→ Problem
According to the savings advice text, below what share of salary should the ideal EMI be?

Hello sir I am earning 79k monthly. I have 32500 Personal loan EMI for 4 more years. 1.5lakhs in stocks and 1 lakh in mutual funds as I do monthly sip of 10k in icici and edelweiss fund houses every month and 2k in rd and 75k in tax saver fd and 3 lakhs in PF. Also started ssy scheme recently. I have lic new Jeevan Anand policy which is already paid for 4 years and 12 more years are pending her goes my 82k yearly. Then for monthly expenses it is 10k. How do I minimise expenses and maximize savings
Ans: You are trying well despite a high EMI burden.
Your intention to increase savings is truly appreciable.
You already have a foundation to build on.
Let us review your entire setup and suggest changes.
» Income and Fixed Obligations
– Monthly salary is Rs. 79,000
– Personal loan EMI is Rs. 32,500
– EMI takes over 40% of your salary
– This is very high for stability and saving
– Ideal EMI should be under 30% of salary
– Loan runs for 4 more years
– Try to part-prepay yearly if possible
– Use bonuses or tax refunds to reduce loan faster
– Even small prepayments reduce interest burden
– Once loan is cleared, you will get Rs. 32,500 surplus monthly
– This will boost your savings significantly
» Monthly Expenses and Savings
– Expenses are Rs. 10,000/month as per your input
– This is very reasonable
– Keep it under 15–20% of salary to stay flexible
– You are already managing lifestyle well
– Monthly savings and investments are as below:
SIP in mutual funds: Rs. 10,000
RD: Rs. 2,000
LIC policy: Rs. 6,833 (yearly Rs. 82,000)
Total monthly commitment: approx. Rs. 18,800
– This means 24% of salary goes to savings
– Plus, Rs. 10,000 expense and Rs. 32,500 EMI
– This is decent for your situation
» LIC New Jeevan Anand Policy
– This is a traditional insurance cum investment plan
– You have already paid premiums for 4 years
– Remaining period is 12 more years
– Surrendering early may lead to loss
– But continuing also gives low returns (around 4% to 5%)

→ Supplied material
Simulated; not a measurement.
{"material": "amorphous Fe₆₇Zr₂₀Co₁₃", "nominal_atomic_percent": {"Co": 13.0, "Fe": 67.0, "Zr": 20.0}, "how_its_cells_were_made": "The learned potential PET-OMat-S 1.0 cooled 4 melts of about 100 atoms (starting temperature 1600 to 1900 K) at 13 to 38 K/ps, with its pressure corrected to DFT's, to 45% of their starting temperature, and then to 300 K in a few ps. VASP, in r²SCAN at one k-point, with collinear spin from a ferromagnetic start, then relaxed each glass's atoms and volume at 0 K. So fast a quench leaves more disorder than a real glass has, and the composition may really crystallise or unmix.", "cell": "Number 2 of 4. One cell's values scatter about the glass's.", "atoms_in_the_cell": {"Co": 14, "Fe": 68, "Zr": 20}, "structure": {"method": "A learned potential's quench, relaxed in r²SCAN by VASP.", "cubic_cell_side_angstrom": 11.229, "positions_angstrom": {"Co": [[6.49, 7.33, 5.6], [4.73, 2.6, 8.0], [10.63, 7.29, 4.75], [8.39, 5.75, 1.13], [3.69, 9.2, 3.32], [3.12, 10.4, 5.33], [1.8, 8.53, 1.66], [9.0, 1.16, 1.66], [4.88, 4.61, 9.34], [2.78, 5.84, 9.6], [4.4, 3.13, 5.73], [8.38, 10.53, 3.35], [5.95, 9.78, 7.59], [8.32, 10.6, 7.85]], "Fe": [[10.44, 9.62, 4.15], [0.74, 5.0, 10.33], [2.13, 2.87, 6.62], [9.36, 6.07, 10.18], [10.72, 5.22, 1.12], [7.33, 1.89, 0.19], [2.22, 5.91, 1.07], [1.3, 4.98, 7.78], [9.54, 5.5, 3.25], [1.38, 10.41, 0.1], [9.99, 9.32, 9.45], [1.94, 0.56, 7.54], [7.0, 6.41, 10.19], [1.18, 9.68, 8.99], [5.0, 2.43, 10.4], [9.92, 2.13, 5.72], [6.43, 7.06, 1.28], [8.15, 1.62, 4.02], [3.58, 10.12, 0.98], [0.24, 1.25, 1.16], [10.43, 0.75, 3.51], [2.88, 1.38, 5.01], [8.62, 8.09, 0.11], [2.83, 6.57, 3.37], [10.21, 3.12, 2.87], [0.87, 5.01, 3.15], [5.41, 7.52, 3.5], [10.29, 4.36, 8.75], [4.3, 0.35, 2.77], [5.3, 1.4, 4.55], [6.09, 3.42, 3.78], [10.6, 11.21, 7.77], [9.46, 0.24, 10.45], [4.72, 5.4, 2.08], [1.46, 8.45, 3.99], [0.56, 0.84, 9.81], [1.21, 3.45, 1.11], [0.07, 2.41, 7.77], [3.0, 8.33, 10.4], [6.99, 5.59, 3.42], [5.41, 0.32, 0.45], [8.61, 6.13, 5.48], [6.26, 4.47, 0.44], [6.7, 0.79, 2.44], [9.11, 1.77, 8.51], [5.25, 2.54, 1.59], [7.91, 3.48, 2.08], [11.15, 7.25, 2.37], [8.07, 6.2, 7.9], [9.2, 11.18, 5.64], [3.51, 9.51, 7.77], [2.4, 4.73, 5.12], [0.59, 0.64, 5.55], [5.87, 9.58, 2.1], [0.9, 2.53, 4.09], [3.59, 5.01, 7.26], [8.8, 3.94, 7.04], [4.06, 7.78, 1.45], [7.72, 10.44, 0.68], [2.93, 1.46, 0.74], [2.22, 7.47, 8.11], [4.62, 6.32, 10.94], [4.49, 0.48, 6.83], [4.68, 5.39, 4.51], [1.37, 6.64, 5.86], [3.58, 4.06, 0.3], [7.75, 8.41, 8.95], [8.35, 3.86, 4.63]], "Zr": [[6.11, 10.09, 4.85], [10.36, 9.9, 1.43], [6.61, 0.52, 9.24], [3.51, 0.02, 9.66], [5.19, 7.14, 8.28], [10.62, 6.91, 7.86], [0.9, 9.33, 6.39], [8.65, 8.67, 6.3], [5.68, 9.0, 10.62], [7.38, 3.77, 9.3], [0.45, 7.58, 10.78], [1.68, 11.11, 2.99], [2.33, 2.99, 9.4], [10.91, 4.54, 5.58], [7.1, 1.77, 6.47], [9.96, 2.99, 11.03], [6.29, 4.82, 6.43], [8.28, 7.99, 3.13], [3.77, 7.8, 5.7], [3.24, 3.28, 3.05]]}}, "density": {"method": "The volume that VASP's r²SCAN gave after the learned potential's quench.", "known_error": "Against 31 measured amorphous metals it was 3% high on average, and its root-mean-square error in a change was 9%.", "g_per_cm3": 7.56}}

→ Solution for this exercise
Under 30% of salary.